Start by washing your canning jars and lids.  I prefer quart size, wide-mouth jars as these are easier to fill and more efficient with the amount of brine used.  There is no need to sterilize your jars and lids since they will be filled with uncooked food, but they do still need to be completely clean.  This recipe will fill about 3 to 4 quarts, or 6 to 7 pints.

You will need a pot deep enough to submerge your filled jars with an inch of water over them since these jars will be processed in a boiling water bath for safety.  Fill the pot with water to a depth half as high as the jars (remember the filled jars will displace a lot of water) and bring to a boil.  You will also want a rack at the bottom that will keep the jars from being banged around once they are in their boiling water bath (broken jars are a real buzz-kill).  A canning pot is perfect for this, but I also use a tamale pot with the rack turned upside down and that works just as well.  Have some additional very hot water ready just in case the water in the pot isn’t deep enough once the jars are in.

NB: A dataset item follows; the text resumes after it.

Calculated properties

Within DFT-r2SCAN, the (010) surface of sodium selenate (#70) (12.9 Å thick film) is found to have a mean distance to the nearest neighbour of 1.837 Å, a distance between the film's outermost nuclei of 12.05 Å and a shortest distance between two atoms of 1.636 Å. The (110) surface of Ti2ZnSn (Pmmm) (11.8 Å film) was studied in DFT-PBEsol, where its mean distance to the nearest neighbour equals 2.774 Å, its distance between the film's outermost nuclei equals 10.28 Å and its shortest distance between two atoms equals 2.702 Å. The (010) surface of ordered ZrSi0.5Ge0.5 (#31) (14.0 Å thick film) was studied in DFT-PBEsol, where its mean distance to the nearest neighbour equals 2.609 Å, its distance between the film's outermost nuclei equals 12.28 Å and its shortest distance between two atoms equals 2.515 Å. Within DFT-PBEsol, the (010) surface of Al4PAs2Sb (#8) (6.1 Å thick film) is found to have a mean distance to the nearest neighbour of 2.430 Å, a distance between the film's outermost nuclei of 4.880 Å and a shortest distance between two atoms of 2.328 Å. The (110) surface of face-centered cubic tin (6.8 Å thick film) was studied in DFT-PBE, where its mean distance to the nearest neighbour equals 3.072 Å, its distance between the film's outermost nuclei equals 4.352 Å and its shortest distance between two atoms equals 3.072 Å. The (10-10) surface of AuFeTe2 (#164) (14.3 Å thick film) was studied in DFT-PBEsol (remark: doubtful), where its mean distance to the nearest neighbour equals 2.619 Å, its distance between the film's outermost nuclei equals 12.96 Å and its shortest distance between two atoms equals 2.519 Å. Within DFT-PBEsol, the (100) surface of InCu3O2 (#3) (4.5 Å thick film) is found to have a mean distance to the nearest neighbour of 1.880 Å, a distance between the film's outermost nuclei of 3.106 Å and a shortest distance between two atoms of 1.768 Å. The (100) surface of ε-Ag3Sn (#59) (4.9 Å thick film) was studied in DFT-PBE, where its mean distance to the nearest neighbour equals 2.986 Å, its distance between the film's outermost nuclei equals 2.592 Å and its shortest distance between two atoms equals 2.983 Å. Within DFT-PBE, the (11-20) surface of CuPt-type In0.5Al0.5P (6.1 Å thick film) is found to have a mean distance to the nearest neighbour of 2.404 Å, a distance between the film's outermost nuclei of 4.656 Å and a shortest distance between two atoms of 2.340 Å. Within DFT-PBE, the (100) surface of ZrSnTe (P4/nmm) (10.3 Å film) is found to have a mean distance to the nearest neighbour of 2.965 Å, a distance between the film's outermost nuclei of 8.746 Å and a shortest distance between two atoms of 2.876 Å. Within DFT (LDA), the (100) surface of IrSbS (#31) (5.8 Å thick film) is found to have a mean distance to the nearest neighbour of 2.343 Å, a distance between the film's outermost nuclei of 3.850 Å and a shortest distance between two atoms of 2.215 Å. Within DFT-PBEsol, the (010) surface of Pd3P (#62) (11.1 Å thick film) is found to have a mean distance to the nearest neighbour of 2.307 Å, a distance between the film's outermost nuclei of 9.913 Å and a shortest distance between two atoms of 2.280 Å. The (11-20) surface of TaWN2 (P3m1) (7.6 Å film) was studied in DFT-PBEsol (remark: doubtful: the cells may differ in a second way, such as a distortion that only some of them made, so their differences needn't come from the stated change), where its mean distance to the nearest neighbour equals 1.992 Å and its shortest distance between two atoms equals 1.928 Å. A nanosheet of ordered SnSe0.75S1.25 (#8) (1 layer thick) was studied in PBE+D3(BJ), where its mean distance to the nearest neighbour equals 2.621 Å, its height between the outermost atoms equals 3.282 Å, its lattice constant a equals 7.449 Å and its lattice constant b equals 12.89 Å. The (010) surface of CoAl6 (Immm) (3.8 Å film) was studied in DFT-PBE, where its mean distance to the nearest neighbour equals 2.482 Å, its distance between the film's outermost nuclei equals 4.310 Å and its shortest distance between two atoms equals 2.365 Å. Within DFT-r2SCAN, the (100) surface of PtCu5 (C2/m) (5.2 Å film) is found to have a mean distance to the nearest neighbour of 2.493 Å, a distance between the film's outermost nuclei of 3.427 Å and a shortest distance between two atoms of 2.469 Å. Within DFT-PBEsol, the (11-20) surface of CoCu (#187) (7.4 Å thick film) is found to have a mean distance to the nearest neighbour of 2.360 Å, a distance between the film's outermost nuclei of 6.150 Å and a shortest distance between two atoms of 2.296 Å. Within DFT-PBE, the (100) surface of Pd2Ni3 (#12) (11.2 Å thick film) is found to have a mean distance to the nearest neighbour of 2.527 Å, a distance between the film's outermost nuclei of 10.14 Å and a shortest distance between two atoms of 2.493 Å. Within DFT-PBE, a film with its surfaces parallel to the (100) planes of TaTiSi2 (around 7 Å in thickness, indices relative to the ordered structure's axes, outermost Ti exchanged for Nb) is found to have a mean distance to the nearest neighbour of 2.582 Å, a height between the outermost atoms of 5.489 Å and a distance from a replaced site to the nearest atom of the rest of the film of 2.534 Å. Within DFT-PBEsol, the (100) surface of LiFeP (#129) (9.1 Å thick film) (remark: doubtful) is found to have a mean distance to the nearest neighbour of 2.314 Å, a distance between the film's outermost nuclei of 7.343 Å and a shortest distance between two atoms of 2.130 Å. The (010) surface of ordered Hf0.25Zr0.75O2 (#71) (3.5 Å thick film) was studied in DFT-PBE, where its mean distance to the nearest neighbour equals 2.061 Å, its distance between the film's outermost nuclei equals 2.575 Å and its shortest distance between two atoms equals 2.044 Å. The (110) surface of ordered Hf0.5Ti0.5Si2 (#22) (4.3 Å thick film) was studied in DFT-PBE, where its mean distance to the nearest neighbour equals 2.473 Å, its distance between the film's outermost nuclei equals 3.091 Å and its shortest distance between two atoms equals 2.403 Å. Within DFT-PBE, the (11-20) surface of Cd2Zn2SeTe3 (#160) (6.7 Å thick film) is found to have a mean distance to the nearest neighbour of 2.635 Å, a distance between the film's outermost nuclei of 5.108 Å and a shortest distance between two atoms of 2.611 Å. Within DFT-PBEsol, the (11-20) surface of Hg2SeTe (P3m1) (8.9 Å film) is found to have a mean distance to the nearest neighbour of 2.647 Å, a distance between the film's outermost nuclei of 7.444 Å and a shortest distance between two atoms of 2.587 Å.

Put all the ingredients for the brine into a pot (check on when to add the calcium chloride!!) and bring just to a boil, then reduce heat to maintain a simmer.  Continue to simmer for 15 minutes.

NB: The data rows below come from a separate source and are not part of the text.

DFT results

According to DFT (r2SCAN), trigonal Na$_{2}$SnCl$_{6}$ (sodium chlorostannate) (P$\bar{3}$1m) has an average high-frequency dielectric constant of 2.849 and a mean long-wavelength refractive index of 1.688.
At the DFT (r2SCAN) level, zinc-blende GaAs (F-43m) shows a lattice parameter a of 5.667 Å, a D$_{calc}$ of 5.279 g/cm3, a mean distance to the closest neighbouring atom of 2.454 Å, a minimum first-shell coordination distance d$_{min}$ of Ga of 2.454 Å and a distance from gallium to the furthest atom in its first coordination sphere of 2.454 Å. Measurements on it find a = 5.653 Å (zincblende, table headed low temperature) and a density of 5.316 g/cm³ (zincblende, 300 K).
At the HISS level, orthorhombic Ga$_{2}$NSb (Pmc2$_{1}$) (+2.4% uniaxial strain along [100]) shows a density of states within about 0.2 eV of the Fermi energy of 0.087 states/eV per atom, a strain energy per atom of 4.315 meV/atom and a uniaxial normal stress (compression negative) of 3.097 GPa.
At the DFT (r2SCAN) level, orthorhombic Mg$_{3}$SSe$_{2}$ (Immm) shows an incompressibility of 71 GPa.
At the PET-OMat-S (machine-learned potential) level, NaCuS (P-6m2) (remark: without LO-TO splitting) shows an ω$_{max}$(Γ) of 265 cm⁻¹.
According to SevenNet-l3i5 (machine-learned potential), SrRh2B2N (I4/mmm) (at 2.5 GPa) (remark: without LO-TO splitting) has an ω$_{max}$(Γ) of 1102 cm⁻¹.
At the HISS level, tetragonal Mg$_{3}$Se$_{5}$Zn$_{2}$ (I$\bar{4}$m2) (+3% uniaxial strain along [110]) shows a calculated electronic band gap of 3.3 eV.
At the DFT (r2SCAN) level, GaAl3N3P (Amm2) shows a Debye temperature from elastic wave velocities of 710.0 K.
At the PET-MAD-S 1.6 (machine-learned potential) level, BaZrN2 (P4/nmm) shows a formation energy per atom of -1.6 eV/atom.
According to DFT (r2SCAN), RuAl (Cmme) has a D$_{calc}$ of 7.738 g/cm3, a mean distance to the closest neighbouring atom of 2.576 Å, a lattice parameter a of 5.137 Å, a cell parameter along the b axis of 8.159 Å, a unit cell dimension c of 5.245 Å and an average of the 12 shortest interatomic distances from the Ru site of 2.712 Å. Experimentally, RuAl (CsCl type (B2), Pm-3m) has a density of 7.87 g/cm³ (theoretical density).
At the DFT-PBEsol level, monoclinic SrAs$_{3}$ (strontium triarsenide) (C2/m) (on the lattice of BaAs3) (remark: without LO-TO splitting) shows an ω$_{max}$(Γ) of 224 cm⁻¹.
According to vdW-DF-C09, tetragonal BIrNi$_{2}$Zn (P4/mmm) has a density of states within about 0.2 eV of the Fermi energy of 0.263 states/eV per atom.
At the PET-OMat-S (machine-learned potential) level, orthorhombic GeHf$_{2}$O$_{8}$Sn (Cmm2) shows an arithmetic mean of the Voigt and Reuss shear moduli of 96.92 GPa, a Hill Young's modulus E$_{H}$ of 249.8 GPa, an isotropic Poisson ratio (VRH) of 0.288, a polycrystalline P-wave velocity of 6.448 km/s, an isotropic aggregate V$_{S}$ of 3.516 km/s and a Debye temperature from elastic wave velocities of 510.8 K.
According to DFT (LDA), trigonal C$_{4}$HfMoSi$_{2}$ (P3m1) has an average volume per atom of 12 Å3/atom.
According to PBEsol+DMFT, orthorhombic Ag$_{3}$Au$_{2}$In$_{2}$Ni (C222) has a long-time d-shell moment in the paramagnet (maximum over sites) of 0.178 Bohr magnetons, a maximum instantaneous local moment of a d shell of 0.976 Bohr magnetons and a quasiparticle mass enhancement factor m*/m$_{b}$ of 1.361.
According to hybrid DFT (HSE06), Bi3Ga2AlRb3H3 (R3) has a formation energy per atom of -0.3 eV/atom.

Rinse off your cucumbers well.  If they are store bought, be sure to give a quick wash with a little dish soap to remove any food wax that may have been put on them.  Rinse them very well.  Cut off the ends and slice the cucumbers into 1/4 inch thick slices (check a ruler, it’s thicker than you think).  You may want to make a very thin slice from the middle of the cucumber as a taste test if they are home grown.  If the growing conditions weren’t optimal, the cucumbers can be very bitter and they will not taste any better once pickled.  They can become compost!  Put your cucumber slices in a large bowl.  (You can also cut your cucumbers into spears by slicing them in  quarters length-wise, then cutting them as needed to fit the height of the jars.)

Rinse your dill, if fresh, and shake gently.  I often use fresh sprigs of dill since dill flower heads are hard to come by if you aren’t growing your own.  About 3 sprigs of dill per pint jar and 4 per quart are good, or one flower head per jar.  Set aside.

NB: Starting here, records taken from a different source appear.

First-principles data

Within DFT-PBE, ordered Mg0.5Zn0.5O [Cmmm] (-1.6% biaxial strain in the (001) plane) is found to have a mean atomic volume of 13 Å^3/atom.

Within DFT-PBE, Zr2AlC MAX phase is found to have a mean atomic volume of 17 Å^3/atom.

Ga4AlP5 [I-4] was studied in DFT-PBE, where its mean atomic volume equals 21 Å^3/atom.

Within DFT (LDA), ZnSnO2 [P4mm] (at 4 GPa) is found to have a mean atomic volume of 14 Å^3/atom.

ScBN2 [P3m1] (at 5 GPa) was studied in PET-OMAD-S (machine-learned potential), where its mean atomic volume equals 10 Å^3/atom.

Ag3Cu3Sn2 [Pmm2] (+0.75% biaxial strain in the (100) plane) was studied in DFT-PBEsol, where its mean atomic volume equals 16 Å^3/atom.

Within DFT-PBE, Ta2Ni3P4 [Cmce] is found to have a mean atomic volume of 13 Å^3/atom.

Within DFT (LDA), ordered CuZnAs0.25P0.75 [P-43m] (-3% biaxial strain in the (001) plane) is found to have a mean atomic volume of 14 Å^3/atom.

Within DFT-PBEsol, Sc2GaAlN4 [I4/mmm] is found to have a mean atomic volume of 10 Å^3/atom.

In experiments on unstrained P3N5 (Imm2), the volume is 9.25 Å³/atom (diffraction). Within DFT-PBEsol, γ-P3N5 [Imm2] (+1.2% biaxial strain in the (001) plane) is found to have a mean atomic volume of 10 Å^3/atom.

Within PET-OMAD-S (machine-learned potential), Si2CGe [P3m1] (at 4 GPa) is found to have a mean atomic volume of 14 Å^3/atom.

Within MACE-MPA-0 (machine-learned potential), LaTiY2O6 [P3m1] is found to have a mean atomic volume of 14 Å^3/atom.

In2GaN3 [Pm] was studied in DFT-PBEsol, where its mean atomic volume equals 14 Å^3/atom.

Within DFT-PBEsol, ordered PtGe0.5Si0.5 [Pmn21] (-1% biaxial strain in the (010) plane) is found to have a mean atomic volume of 15 Å^3/atom.

Within PET-OMat-S (machine-learned potential), Nb4AlC3 MAX phase is found to have a mean atomic volume of 13 Å^3/atom.

Within CHGNet 0.3.0 (machine-learned potential), La2CoAlO6 [P4/mmm] is found to have a mean atomic volume of 11 Å^3/atom.

In experiments on unstrained SiO2 (P3221), the volume is 12.56 Å³/atom (diffraction). Within MACE-MPA-0+D3(BJ) (machine-learned potential), SiO2 [Cmce] (+1.5% uniaxial strain along [010]) is found to have a mean atomic volume of 18 Å^3/atom.

C3Si [P-4m2] was studied in PET-OMAD-S (machine-learned potential), where its mean atomic volume equals 8 Å^3/atom.

ordered In0.5Al0.5 [R-3m] was studied in SevenNet-l3i5 (machine-learned potential), where its mean atomic volume equals 22 Å^3/atom.

Within DFT-PBEsol, AgGaSeS [I212121] is found to have a mean atomic volume of 22 Å^3/atom.

Within DFT-PBE, SnSi2Ge3 [I-4m2] (+2% biaxial strain in the (001) plane) is found to have a mean atomic volume of 25 Å^3/atom.

When TiNiSi (Pnma) is measured, the volume is 13.19 Å³/atom (diffraction). E-phase TiNiSi was studied in DFT-PBE, where its mean atomic volume equals 13 Å^3/atom.

Within PET-OMAD-S (machine-learned potential), ordered YGa0.5Al0.5N2 [Pmm2] is found to have a mean atomic volume of 13 Å^3/atom.

Within DFT-PBE, La2FeCu6Cd3 [P2/m] is found to have a mean atomic volume of 19 Å^3/atom.

In experiments on unstrained Pd (Fm-3m), the volume is 14.71 Å³/atom (diffraction). Within DFT-r2SCAN, hcp Pd [P63/mmc] (+2% biaxial strain in the (10-10) plane) is found to have a mean atomic volume of 15 Å^3/atom.

Within DFT-r2SCAN, TiMoCo4 [F-43m] is found to have a mean atomic volume of 12 Å^3/atom.

Experiment gives unstrained YZn (Pm-3m) a volume of 22.90 Å³/atom (diffraction). Within DFT-r2SCAN, CsCl-type YZn (+1% biaxial strain in the (111) plane) is found to have a mean atomic volume of 23 Å^3/atom.

cubic perovskite KNiF3 (+0.75% biaxial strain in the (001) plane) was studied in DFT-PBE (remark: not the ground state), where its mean atomic volume equals 14 Å^3/atom.

When CuBr2 (C2/m) is measured, the volume is 25.58 Å³/atom (293 K, diffraction). Within PBE+D3(BJ), CuBr2 [P4/mmm] is found to have a mean atomic volume of 30 Å^3/atom.

Hf2NbVSi4 [Pmmm] was studied in DFT-PBE, where its mean atomic volume equals 16 Å^3/atom.

HfV2O6 [C2] was studied in PET-OMat-S (machine-learned potential), where its mean atomic volume equals 20 Å^3/atom.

Start each jar with whatever slices fit best to cover the bottom, then set the dill sprigs in so that they will be along the sides of the jars.  Place more slices in, filling them as snugly as possible without squishing them.  Use a variety of sizes to fill in gaps until the slices are 1/4 inch away from the top.  If using the dill heads instead of the sprigs, put them at the top of the cucumbers.  The calcium chloride that I use goes in next before adding the brine.

Stir the hot brine so that the spices are distributed and carefully ladle the liquid into the jars.  Fill the jars until the liquid is 1/4 inch below the top.  Carefully insert a skinny knife or skewer around the inside edges of the jar to dislodge any bubbles and add more liquid if needed.  Cover with the lids and screw them closed.

**If you don’t have enough cucumbers to fill an additional jar, make tzatziki with the leftovers!  You should only process full jars for safety and good results.  Any leftover brine can be kept in the refrigerator or freezer until you have more cucumbers to pickle.  Just be sure to reheat it to a boil for a minute before adding it to the jars.**

Place the jars in the boiling water bath and add more water if needed to cover the jars by at least an inch.  Close the lid on the pot and process the jars for 15 minutes.  Remove the jars carefully and set them someplace where they can cool.  Once cooled, clean the jars with a damp towel, check that they are sealed, and if using two-piece lids unscrew the ring and clean under before putting the rings back on.  Place the jars in a dark and cool pantry.  Any unsealed jars will need to cure in the refrigerator, instead.

Now for the hard part.  WAIT!  These need to “cure” a while.  Give them at least 4 to 6 weeks (the longer time is better).  It is best to label the jars with either the start date or the ready date to help you keep track.  Refrigerate the remaining pickles after opening the jars, and yes, the pickle juice is AWESOME!  Enjoy!